[Problem statement]
In the entries that follow, find each line with the word "Voigt" and copy it.

[Data]
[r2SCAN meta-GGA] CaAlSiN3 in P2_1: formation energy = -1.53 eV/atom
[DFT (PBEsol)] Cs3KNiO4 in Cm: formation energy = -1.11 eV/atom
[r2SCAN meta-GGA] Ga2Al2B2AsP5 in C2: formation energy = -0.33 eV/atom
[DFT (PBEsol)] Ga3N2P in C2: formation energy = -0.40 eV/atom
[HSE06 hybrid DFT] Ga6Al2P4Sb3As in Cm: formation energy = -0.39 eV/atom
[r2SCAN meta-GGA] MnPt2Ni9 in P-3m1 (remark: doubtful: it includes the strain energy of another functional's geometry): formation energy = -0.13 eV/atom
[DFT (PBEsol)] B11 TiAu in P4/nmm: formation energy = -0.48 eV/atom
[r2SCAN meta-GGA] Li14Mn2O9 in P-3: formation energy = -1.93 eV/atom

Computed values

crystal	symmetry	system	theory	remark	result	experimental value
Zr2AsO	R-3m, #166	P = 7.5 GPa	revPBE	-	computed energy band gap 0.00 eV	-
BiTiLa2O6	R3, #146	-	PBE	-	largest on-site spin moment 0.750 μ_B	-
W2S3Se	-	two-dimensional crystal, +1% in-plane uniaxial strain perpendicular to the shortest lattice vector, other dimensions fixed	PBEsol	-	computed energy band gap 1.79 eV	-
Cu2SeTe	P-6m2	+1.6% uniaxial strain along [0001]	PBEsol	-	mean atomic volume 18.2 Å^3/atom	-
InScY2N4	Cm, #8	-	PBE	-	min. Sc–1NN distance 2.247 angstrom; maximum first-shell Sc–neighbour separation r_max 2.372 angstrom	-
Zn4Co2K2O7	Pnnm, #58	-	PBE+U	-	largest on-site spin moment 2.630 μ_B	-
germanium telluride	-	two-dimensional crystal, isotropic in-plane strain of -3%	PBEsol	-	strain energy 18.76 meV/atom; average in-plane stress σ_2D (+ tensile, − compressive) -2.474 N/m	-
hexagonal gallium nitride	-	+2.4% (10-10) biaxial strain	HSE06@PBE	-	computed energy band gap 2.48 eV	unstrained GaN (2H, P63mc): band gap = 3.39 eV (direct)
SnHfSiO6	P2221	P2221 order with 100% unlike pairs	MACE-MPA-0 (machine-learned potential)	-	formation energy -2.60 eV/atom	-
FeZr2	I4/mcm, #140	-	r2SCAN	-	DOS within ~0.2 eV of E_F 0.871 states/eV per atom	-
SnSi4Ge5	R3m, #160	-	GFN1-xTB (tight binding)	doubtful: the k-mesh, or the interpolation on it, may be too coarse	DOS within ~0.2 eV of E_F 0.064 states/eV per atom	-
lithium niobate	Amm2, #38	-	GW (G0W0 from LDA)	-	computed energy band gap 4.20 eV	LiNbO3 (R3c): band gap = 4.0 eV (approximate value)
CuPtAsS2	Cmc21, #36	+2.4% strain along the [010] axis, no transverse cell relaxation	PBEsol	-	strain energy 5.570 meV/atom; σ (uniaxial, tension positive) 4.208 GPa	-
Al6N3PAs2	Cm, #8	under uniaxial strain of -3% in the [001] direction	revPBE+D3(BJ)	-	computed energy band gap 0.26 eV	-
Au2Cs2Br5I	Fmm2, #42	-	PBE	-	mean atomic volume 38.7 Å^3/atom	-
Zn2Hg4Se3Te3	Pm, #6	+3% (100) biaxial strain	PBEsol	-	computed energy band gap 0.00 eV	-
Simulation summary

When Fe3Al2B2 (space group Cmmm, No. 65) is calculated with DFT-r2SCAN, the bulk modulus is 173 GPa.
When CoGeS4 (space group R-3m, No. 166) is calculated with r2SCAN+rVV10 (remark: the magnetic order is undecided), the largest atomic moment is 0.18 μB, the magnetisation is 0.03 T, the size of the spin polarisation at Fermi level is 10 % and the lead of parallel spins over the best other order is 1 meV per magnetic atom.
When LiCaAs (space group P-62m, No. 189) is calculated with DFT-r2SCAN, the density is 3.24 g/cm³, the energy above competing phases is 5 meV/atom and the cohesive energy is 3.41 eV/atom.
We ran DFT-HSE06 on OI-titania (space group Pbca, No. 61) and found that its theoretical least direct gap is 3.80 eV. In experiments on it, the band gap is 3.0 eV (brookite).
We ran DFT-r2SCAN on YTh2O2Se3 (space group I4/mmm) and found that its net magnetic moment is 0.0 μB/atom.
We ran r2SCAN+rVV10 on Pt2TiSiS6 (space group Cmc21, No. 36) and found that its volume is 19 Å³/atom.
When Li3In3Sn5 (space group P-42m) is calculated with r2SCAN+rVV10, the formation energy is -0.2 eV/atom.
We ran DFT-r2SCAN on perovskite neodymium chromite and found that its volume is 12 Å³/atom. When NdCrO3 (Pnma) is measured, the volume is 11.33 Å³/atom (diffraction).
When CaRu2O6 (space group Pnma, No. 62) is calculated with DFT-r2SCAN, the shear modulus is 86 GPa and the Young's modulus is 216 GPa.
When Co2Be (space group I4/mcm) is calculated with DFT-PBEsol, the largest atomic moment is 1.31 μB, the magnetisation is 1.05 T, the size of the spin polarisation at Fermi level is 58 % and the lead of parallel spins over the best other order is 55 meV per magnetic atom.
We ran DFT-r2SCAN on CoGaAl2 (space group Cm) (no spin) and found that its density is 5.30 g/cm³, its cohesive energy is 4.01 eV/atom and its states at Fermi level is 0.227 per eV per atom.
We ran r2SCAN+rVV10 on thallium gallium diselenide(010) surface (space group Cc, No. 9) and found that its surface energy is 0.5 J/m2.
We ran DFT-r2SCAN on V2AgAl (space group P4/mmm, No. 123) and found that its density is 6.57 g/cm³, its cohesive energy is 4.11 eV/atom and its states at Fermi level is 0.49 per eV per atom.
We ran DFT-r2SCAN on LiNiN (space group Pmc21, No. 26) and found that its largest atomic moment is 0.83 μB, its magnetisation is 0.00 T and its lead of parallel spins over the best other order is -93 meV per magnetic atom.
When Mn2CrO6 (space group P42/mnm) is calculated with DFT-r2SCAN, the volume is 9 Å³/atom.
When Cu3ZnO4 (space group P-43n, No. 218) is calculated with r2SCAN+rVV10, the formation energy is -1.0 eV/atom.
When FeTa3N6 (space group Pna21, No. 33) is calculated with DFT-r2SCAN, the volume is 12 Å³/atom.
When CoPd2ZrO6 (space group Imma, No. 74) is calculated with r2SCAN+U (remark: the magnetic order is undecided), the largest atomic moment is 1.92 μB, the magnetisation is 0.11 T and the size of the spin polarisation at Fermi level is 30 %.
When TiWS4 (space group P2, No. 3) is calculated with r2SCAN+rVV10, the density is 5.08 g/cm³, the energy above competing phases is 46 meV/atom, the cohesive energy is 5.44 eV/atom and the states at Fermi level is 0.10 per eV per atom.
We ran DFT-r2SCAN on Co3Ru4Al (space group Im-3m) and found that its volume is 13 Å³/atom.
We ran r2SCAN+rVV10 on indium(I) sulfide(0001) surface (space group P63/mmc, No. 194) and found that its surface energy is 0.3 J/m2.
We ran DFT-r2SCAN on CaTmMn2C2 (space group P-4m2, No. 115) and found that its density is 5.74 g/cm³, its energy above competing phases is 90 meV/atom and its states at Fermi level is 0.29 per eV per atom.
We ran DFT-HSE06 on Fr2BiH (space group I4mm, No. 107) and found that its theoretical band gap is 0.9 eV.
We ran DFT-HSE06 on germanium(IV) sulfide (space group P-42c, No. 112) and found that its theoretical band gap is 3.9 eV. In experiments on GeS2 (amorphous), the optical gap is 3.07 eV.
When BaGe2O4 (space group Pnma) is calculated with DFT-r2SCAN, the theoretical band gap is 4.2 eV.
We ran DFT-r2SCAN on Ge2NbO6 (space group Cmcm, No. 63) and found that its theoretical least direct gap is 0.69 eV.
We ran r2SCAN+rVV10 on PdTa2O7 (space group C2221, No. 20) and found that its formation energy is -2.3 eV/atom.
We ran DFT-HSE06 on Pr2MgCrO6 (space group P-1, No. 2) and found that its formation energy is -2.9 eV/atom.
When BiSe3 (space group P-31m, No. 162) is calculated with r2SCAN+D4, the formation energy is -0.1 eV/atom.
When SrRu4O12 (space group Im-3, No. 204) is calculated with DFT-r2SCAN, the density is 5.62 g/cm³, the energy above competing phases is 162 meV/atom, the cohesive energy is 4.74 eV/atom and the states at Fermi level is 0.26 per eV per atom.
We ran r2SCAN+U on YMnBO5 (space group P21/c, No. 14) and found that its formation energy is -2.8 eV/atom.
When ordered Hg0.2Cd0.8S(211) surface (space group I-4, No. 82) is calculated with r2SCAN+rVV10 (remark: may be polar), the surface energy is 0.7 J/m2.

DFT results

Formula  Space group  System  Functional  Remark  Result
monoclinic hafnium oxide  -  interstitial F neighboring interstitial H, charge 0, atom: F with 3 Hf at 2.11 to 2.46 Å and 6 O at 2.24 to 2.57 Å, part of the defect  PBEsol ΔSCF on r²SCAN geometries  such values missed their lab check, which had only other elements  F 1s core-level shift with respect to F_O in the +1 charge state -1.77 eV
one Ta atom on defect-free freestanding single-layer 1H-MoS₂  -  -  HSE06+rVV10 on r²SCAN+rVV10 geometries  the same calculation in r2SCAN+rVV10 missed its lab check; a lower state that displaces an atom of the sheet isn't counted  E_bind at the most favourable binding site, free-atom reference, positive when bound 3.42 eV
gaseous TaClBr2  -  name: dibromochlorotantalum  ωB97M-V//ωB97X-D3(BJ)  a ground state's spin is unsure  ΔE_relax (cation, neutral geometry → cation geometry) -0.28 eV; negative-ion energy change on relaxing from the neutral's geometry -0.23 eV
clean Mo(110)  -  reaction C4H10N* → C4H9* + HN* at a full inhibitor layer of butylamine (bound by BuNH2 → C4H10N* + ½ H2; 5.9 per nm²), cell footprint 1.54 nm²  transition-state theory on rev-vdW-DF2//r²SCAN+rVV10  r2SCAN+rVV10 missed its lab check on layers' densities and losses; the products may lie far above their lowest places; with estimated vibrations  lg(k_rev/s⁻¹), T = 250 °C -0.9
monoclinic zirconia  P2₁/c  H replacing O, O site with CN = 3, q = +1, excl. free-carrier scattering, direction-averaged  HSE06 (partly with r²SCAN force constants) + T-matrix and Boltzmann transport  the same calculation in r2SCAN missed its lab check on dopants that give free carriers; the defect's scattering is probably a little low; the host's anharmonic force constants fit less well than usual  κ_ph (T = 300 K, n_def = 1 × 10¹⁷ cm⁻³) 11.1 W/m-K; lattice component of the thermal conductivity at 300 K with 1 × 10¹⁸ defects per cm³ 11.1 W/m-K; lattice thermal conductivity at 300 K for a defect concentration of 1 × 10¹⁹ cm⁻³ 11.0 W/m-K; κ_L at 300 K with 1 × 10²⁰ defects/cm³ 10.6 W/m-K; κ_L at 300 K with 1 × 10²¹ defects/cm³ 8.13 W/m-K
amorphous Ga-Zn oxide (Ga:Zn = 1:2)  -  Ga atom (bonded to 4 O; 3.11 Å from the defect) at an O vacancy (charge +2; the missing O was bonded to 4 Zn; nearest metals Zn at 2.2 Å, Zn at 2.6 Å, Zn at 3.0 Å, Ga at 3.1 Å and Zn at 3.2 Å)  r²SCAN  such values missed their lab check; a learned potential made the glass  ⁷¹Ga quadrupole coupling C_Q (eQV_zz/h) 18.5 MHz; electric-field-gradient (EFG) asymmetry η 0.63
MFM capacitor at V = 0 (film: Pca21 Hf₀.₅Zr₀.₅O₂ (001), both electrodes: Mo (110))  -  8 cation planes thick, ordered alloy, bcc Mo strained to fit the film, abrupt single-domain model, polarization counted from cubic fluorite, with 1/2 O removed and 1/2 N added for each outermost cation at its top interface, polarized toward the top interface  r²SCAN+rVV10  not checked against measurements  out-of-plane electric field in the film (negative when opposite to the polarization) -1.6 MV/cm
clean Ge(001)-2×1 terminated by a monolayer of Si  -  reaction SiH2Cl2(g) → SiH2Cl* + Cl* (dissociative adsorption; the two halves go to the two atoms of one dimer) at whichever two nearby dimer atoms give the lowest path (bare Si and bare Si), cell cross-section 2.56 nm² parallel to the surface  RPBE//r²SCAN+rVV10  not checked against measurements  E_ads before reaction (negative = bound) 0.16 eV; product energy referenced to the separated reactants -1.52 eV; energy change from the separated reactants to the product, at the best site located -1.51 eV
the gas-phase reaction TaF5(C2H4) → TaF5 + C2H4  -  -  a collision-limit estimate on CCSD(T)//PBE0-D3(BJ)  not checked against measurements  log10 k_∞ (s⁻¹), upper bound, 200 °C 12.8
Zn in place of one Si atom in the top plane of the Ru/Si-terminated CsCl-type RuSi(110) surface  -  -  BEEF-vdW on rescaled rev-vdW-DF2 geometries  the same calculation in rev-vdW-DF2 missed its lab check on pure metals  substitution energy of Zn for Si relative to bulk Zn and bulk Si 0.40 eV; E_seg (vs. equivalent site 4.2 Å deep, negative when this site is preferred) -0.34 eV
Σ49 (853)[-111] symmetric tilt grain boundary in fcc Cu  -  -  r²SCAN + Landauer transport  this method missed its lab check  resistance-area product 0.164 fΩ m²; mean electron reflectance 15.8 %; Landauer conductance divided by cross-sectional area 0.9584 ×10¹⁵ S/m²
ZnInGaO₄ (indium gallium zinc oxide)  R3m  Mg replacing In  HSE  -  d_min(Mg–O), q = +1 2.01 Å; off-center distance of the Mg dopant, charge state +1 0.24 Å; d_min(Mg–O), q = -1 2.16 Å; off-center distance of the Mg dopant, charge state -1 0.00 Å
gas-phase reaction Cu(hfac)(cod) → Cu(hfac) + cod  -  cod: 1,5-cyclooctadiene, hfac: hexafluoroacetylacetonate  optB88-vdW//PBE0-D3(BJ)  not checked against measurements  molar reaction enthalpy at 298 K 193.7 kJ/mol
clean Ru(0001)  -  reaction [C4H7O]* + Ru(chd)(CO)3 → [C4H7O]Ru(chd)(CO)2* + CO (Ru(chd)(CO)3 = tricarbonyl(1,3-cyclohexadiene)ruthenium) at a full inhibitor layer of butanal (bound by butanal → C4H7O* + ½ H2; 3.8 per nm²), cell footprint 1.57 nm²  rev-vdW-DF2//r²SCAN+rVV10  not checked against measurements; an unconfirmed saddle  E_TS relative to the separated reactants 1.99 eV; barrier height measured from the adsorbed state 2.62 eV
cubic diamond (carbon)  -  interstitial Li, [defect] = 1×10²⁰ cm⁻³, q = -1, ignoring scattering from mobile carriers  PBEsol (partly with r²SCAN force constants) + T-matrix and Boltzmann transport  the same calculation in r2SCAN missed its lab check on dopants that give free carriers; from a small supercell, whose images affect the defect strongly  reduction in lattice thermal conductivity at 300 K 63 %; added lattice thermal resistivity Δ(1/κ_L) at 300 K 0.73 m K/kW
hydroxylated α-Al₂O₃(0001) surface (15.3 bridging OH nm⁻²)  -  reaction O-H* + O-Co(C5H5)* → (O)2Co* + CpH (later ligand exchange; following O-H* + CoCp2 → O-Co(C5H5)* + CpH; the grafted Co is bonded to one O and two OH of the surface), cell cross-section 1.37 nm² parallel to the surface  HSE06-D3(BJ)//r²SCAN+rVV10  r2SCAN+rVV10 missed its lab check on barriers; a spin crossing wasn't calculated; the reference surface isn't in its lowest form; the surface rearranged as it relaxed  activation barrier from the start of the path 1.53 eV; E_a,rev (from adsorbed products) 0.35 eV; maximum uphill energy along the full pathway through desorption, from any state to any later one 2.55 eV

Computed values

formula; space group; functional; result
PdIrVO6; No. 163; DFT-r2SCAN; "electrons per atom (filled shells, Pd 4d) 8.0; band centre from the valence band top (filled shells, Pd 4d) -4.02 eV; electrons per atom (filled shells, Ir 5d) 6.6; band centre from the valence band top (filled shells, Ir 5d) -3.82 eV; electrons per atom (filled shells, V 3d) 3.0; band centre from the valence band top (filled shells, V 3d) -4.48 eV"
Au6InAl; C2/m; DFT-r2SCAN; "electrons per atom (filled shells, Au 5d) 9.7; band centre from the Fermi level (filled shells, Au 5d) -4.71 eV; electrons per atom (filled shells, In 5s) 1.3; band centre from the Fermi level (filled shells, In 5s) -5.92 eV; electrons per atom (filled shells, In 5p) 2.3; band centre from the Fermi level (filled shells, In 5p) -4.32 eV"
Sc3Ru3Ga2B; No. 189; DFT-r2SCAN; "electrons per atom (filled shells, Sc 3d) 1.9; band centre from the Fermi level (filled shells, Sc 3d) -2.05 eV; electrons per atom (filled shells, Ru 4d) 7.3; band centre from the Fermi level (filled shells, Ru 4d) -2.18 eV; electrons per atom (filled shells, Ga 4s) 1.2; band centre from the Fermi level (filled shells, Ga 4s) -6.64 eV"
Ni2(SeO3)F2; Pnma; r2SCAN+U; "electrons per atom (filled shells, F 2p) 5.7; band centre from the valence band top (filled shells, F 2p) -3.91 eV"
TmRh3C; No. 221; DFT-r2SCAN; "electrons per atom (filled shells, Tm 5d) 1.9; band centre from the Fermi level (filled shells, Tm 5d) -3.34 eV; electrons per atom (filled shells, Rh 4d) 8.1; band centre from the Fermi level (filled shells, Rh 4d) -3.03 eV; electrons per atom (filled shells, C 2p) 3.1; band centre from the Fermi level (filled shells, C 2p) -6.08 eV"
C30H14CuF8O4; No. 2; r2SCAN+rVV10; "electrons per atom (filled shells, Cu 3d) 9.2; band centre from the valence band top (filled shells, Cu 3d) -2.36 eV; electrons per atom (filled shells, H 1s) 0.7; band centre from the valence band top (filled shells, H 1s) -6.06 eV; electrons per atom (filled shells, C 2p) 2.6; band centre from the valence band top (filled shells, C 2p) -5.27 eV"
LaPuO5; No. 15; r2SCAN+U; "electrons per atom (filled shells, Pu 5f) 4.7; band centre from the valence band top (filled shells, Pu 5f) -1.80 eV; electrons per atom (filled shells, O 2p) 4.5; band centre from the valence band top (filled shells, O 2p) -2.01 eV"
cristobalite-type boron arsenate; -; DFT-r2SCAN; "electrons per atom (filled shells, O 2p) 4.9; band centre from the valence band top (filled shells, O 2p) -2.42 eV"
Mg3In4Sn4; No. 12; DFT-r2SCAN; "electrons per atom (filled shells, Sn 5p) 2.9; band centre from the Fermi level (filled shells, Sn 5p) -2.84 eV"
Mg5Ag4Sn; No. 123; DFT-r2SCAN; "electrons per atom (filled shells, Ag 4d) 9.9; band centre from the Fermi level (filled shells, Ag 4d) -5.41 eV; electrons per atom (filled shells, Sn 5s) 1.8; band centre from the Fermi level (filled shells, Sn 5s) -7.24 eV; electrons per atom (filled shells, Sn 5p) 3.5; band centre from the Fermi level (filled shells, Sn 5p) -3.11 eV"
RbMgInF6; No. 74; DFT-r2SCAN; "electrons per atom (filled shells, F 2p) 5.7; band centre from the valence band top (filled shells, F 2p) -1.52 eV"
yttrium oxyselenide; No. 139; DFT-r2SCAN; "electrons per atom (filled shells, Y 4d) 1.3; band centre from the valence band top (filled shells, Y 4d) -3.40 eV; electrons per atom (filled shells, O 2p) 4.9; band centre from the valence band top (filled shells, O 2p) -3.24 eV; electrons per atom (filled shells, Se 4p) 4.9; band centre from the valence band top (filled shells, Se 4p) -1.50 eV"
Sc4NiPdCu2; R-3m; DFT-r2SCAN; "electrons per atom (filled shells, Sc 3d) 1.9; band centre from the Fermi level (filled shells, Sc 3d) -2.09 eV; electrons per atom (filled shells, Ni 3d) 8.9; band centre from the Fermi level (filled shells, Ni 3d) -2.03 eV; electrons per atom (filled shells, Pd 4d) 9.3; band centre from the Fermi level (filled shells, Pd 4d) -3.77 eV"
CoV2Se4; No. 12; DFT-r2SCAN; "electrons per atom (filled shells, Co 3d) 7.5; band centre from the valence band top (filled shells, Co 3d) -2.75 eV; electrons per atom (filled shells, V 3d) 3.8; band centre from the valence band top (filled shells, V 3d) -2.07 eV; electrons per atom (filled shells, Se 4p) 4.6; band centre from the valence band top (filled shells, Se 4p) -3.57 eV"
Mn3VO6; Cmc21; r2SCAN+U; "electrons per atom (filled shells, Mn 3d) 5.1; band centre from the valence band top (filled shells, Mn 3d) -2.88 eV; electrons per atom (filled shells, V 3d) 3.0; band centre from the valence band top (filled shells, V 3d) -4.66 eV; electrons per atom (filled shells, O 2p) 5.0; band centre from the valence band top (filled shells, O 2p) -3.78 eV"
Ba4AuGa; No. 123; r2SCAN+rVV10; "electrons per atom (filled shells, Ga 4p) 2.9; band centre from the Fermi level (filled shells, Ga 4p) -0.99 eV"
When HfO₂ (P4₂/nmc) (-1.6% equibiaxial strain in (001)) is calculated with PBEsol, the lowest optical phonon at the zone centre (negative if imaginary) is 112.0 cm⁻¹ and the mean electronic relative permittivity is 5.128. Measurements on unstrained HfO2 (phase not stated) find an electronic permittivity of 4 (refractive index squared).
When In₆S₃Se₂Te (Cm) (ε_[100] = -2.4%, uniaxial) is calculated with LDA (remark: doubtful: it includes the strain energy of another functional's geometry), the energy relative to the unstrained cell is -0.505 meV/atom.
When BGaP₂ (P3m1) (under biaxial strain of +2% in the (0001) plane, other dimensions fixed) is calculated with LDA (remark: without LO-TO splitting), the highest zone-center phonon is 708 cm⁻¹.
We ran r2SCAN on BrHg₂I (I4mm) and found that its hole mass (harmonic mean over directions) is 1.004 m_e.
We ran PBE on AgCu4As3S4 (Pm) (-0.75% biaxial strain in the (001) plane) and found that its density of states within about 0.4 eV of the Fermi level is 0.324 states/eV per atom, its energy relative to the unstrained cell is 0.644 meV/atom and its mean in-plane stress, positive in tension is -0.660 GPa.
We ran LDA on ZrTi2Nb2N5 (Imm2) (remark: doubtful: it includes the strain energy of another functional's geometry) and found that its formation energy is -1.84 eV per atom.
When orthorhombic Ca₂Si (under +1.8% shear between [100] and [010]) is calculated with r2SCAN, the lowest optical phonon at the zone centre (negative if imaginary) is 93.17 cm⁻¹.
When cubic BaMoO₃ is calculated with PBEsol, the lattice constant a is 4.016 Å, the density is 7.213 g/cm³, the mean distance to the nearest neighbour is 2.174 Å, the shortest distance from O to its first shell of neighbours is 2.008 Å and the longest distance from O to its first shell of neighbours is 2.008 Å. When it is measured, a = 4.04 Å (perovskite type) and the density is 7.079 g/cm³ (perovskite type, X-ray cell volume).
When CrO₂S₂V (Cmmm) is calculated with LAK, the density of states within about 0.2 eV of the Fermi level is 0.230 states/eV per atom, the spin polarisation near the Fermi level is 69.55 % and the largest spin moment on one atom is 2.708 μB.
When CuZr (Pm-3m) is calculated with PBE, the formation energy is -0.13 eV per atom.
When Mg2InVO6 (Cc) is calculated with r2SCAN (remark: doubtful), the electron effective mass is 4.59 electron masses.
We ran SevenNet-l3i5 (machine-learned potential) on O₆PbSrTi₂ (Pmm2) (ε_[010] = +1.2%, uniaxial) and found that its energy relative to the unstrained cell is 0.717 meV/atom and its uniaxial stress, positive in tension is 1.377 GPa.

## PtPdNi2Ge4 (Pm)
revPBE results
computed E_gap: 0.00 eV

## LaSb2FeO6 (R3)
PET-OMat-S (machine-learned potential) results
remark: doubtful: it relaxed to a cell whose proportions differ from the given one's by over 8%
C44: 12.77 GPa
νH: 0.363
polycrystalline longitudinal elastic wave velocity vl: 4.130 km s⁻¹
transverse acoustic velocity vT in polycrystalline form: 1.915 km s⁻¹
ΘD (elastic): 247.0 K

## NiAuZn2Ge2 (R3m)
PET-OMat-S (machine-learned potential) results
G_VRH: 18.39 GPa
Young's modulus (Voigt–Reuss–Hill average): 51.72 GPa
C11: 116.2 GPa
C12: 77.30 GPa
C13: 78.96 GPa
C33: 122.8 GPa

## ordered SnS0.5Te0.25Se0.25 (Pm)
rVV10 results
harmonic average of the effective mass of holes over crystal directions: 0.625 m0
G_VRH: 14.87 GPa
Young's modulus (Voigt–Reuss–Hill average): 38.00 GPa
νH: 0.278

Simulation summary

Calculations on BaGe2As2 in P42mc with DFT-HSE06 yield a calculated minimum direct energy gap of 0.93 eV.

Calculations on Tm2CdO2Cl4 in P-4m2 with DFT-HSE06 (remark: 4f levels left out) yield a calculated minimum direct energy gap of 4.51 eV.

[Response to this exercise]
Young's modulus (Voigt–Reuss–Hill average): 51.72 GPa
Young's modulus (Voigt–Reuss–Hill average): 38.00 GPa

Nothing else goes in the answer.